Lekki has already reached nearly 50% of its designed operational capacity, with volume growing every month. Phase 1 handles 2.5 million TEUs annually, with plans to expand to 6 million TEUs.

That is significant for a port built as a fully automated deepwater terminal rather than an upgrade. Lekki’s main bottleneck is no longer berth space. Its managing director says the constraints are customs integration, physical examinations, rail access and evacuation links. In other words, the port can receive cargo faster than the wider system can clear it. Even so, for operators, managing high volume is a better challenge than the standard equipment shortages previously seen at Apapa.

Lekki isn’t the uncontested winner in the region. Abidjan remains a powerful competitor and handled 46.6 million tonnes and 1.6 million TEU in 2025. According to Ecofin, its trade with Mali grew by 76.4% and Burkina Faso by 16.6%. Unlike newer terminals, Abidjan is already a proven gateway for the Sahel, reliably moving both containers and traditional cargo.

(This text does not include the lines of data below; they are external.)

First-principles data

* Pb(001) on HfO2(111) (baddeleyite structure): r2SCAN+rVV10 interlayer distance at the interface 2.67 Å
* Zn0.375Mg0.625S/AlP0.8125Sb0.1875 on Ge(110): HSE06 with spin–orbit coupling ΔEv (Zn0.375Mg0.625S relative to AlP0.8125Sb0.1875) -1.868 eV, theoretical band gap Eg of Zn0.375Mg0.625S 3.757 eV, theoretical band gap Eg of AlP0.8125Sb0.1875 1.595 eV
* HfN contact to InAlP2(001): r2SCAN with HSE06 band edges (remark: this method failed a lab check: a barrier's change between two contacts on one III–V crystal; this method failed a lab check: a barrier's change between two nitrides or other such compounds on Si or Ge) barrier height ΦBn 1.31 eV, barrier height ΦBp 0.92 eV
* a-ZrO2 with a Ga3Mo overlayer: r²SCAN (remark: a learned potential made the glass; this method failed a lab check: effective work function on HfO₂) Φm,eff 3.968 eV
* a-ZrO2 with a largely disordered Ni3Hf overlayer, interfacial oxygen 2 nm⁻²: r²SCAN (remark: a learned potential made the glass; this method failed its lab check) Φm,eff 3.801 eV
* P4/mmm TiAl(101) on P-1 Mg2V2O7(010): r2SCAN+rVV10 minimum atom–atom distance between film and substrate 1.86 Å, interface dipole potential -0.60 eV
* Fm-3m ScN(100) on Cc Ga2S3(010): r2SCAN+rVV10 minimum atom–atom distance between film and substrate 1.94 Å
* Er3Si5 contact to Si(111), with N segregation: r²SCAN interfacial energy γ -0.25 J m-2
* a-HfO2 with a largely disordered Tl3Tc overlayer, interfacial oxygen 2 nm⁻²: r²SCAN (remark: a learned potential made the glass; this method failed its lab check) Φm,eff 4.414 eV
* Cr(110)/YVO4(100): r2SCAN+rVV10 with HSE06 band edges barrier height ΦBn 0.44 eV
* La2SiO5(010) (P21/c) deposited on RbSmS2(10-14) (R-3m): r2SCAN+rVV10 ideal work of separation 0.74 J m-2, minimum atom–atom distance between film and substrate 2.24 Å, interface dipole potential -0.44 eV
* Bi(0001)/Y2SiO5(001): r2SCAN+rVV10 interlayer distance at the interface 2.42 Å
* Ti2AlN(0001) (P63/mmc) deposited on Si2N2O(110) (Cmc21): r2SCAN+rVV10 with HSE06 band edges (remark: this method failed a lab check: a barrier's change between two metals on one substrate) barrier height ΦBn 2.96 eV, barrier height ΦBp 3.69 eV
* Cmcm La3TaO7(110) on P63/mmc CaIn2P2(0001): r2SCAN+rVV10 with HSE06 band edges ΔEv (La3TaO7 relative to CaIn2P2) -2.12 eV, ΔEc (La3TaO7 relative to CaIn2P2) 1.67 eV
* RuP2(010) (Pnnm) on top of RbI(110) (Fm-3m): r2SCAN+rVV10 with HSE06 band edges ΔEv (RuP2 relative to RbI) 1.03 eV, ΔEc (RuP2 relative to RbI) -2.53 eV
* Ti(10-10) (P63/mmc) deposited on PbZrO3(011) (Pbam): r2SCAN+rVV10 (remark: this method failed a lab check: work of separation) ideal work of separation 3.41 J m-2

Computed values

Within PBEsol, a sheet of HfSSe (+1.6% biaxial strain in its plane) (remark: doubtful) is found to have a calculated VBM–CBM gap of 0.9 eV. Within HSEsol, alpha-germanium(II) selenide (#62) is found to have a calculated VBM–CBM gap of 1.1 eV. In experiments on it, the band gap is 1.16 eV (orthorhombic).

Lekki offers deeper water and automation compared to older ports. However, the port’s management notes that barges still handle very little cargo. Without better customs digitalization and better road and rail links, the cost benefits of its deepwater capacity will be lost to traffic at the gate. As a result, the competition in West Africa is moving further inland.

Abidjan still moves fewer containers than transshipment hubs like Tema and Lomé. Lekki's competitive edge is the opportunity to combine serving Nigeria’s huge local market with becoming a major regional transshipment center. The shipping market is ready for this transition as proven by the arrival of massive 24,000-TEU MSC ships in West Africa. However, Lekki's long-term success depends less on the terminal and more on Lagos improving the supporting infrastructure, specifically customs, rail, and barge connectivity.

Can Sub-Saharan Hubs Close the North African Scale Gap?

North Africa leads the continent in shipping volume, handling 42.2% of all container trade, West Africa about 25% and East Africa 12%. The North African success is driven by its prime location near Europe and major global trade routes. Tanger Med is the top performer, handling over 11.1 million TEUs and 161 million tonnes of cargo in 2025 alone.

Can Sub-Saharan African ports copy this success? Partly. While they lack Tanger Med's location on the Strait of Gibraltar, they can adopt its strategy which includes deepening channels, expanding terminals early, linking ports to road and rail, and digitizing customs.

Dar es Salaam and Mombasa are modernizing through digital systems and automation. However, Lekki’s experience shows that fast quay automation is useless if customs and inland transport remain slow or disorganized. Sub-Saharan ports must act as efficient network hubs, not just national gateways, to avoid staying structurally small despite high growth.

Where Are the Real Opportunities in Africa Port Capacity Race?

Winning African corridors are focused on reducing overall logistics delays, not just adding berth capacity. Mombasa is defending its position with new capacity and digital reform, while Dar es Salaam gains ground by cutting vessel time and improving inland transport. Lekki has modern port technology but still needs faster customs, rail, and barges to convert its capacity into a true advantage. Tanger Med serves as the benchmark because it fixed the full system, not just the waterfront infrastructure.

AfCFTA raises the stakes, because higher intra-African trade will reward ports that can move goods inland cheaply and predictably. South Africa’s Durban–Gauteng corridor is the cautionary case. Rail carries less than 14% of freight on the corridor against a national target of 50%. Daily trains reportedly fell from 80 to 15 by 2023–24. The crisis is so severe that a R50 billion "Port of Gauteng" has been proposed to fix the link between the coast and hinterland. 

For investors and operators, the key takeaway is to back regions where inland connectivity improves as quickly as port capacity. In East Africa, watch if Dar es Salaam can match Mombasa's reliability and new capacity before it locks in the lead. In West Africa, Lekki's success depends on how fast its road and rail links modernize. While new docks get the attention, the real winners will be those with the best rail access, truck turnarounds, and digital customs.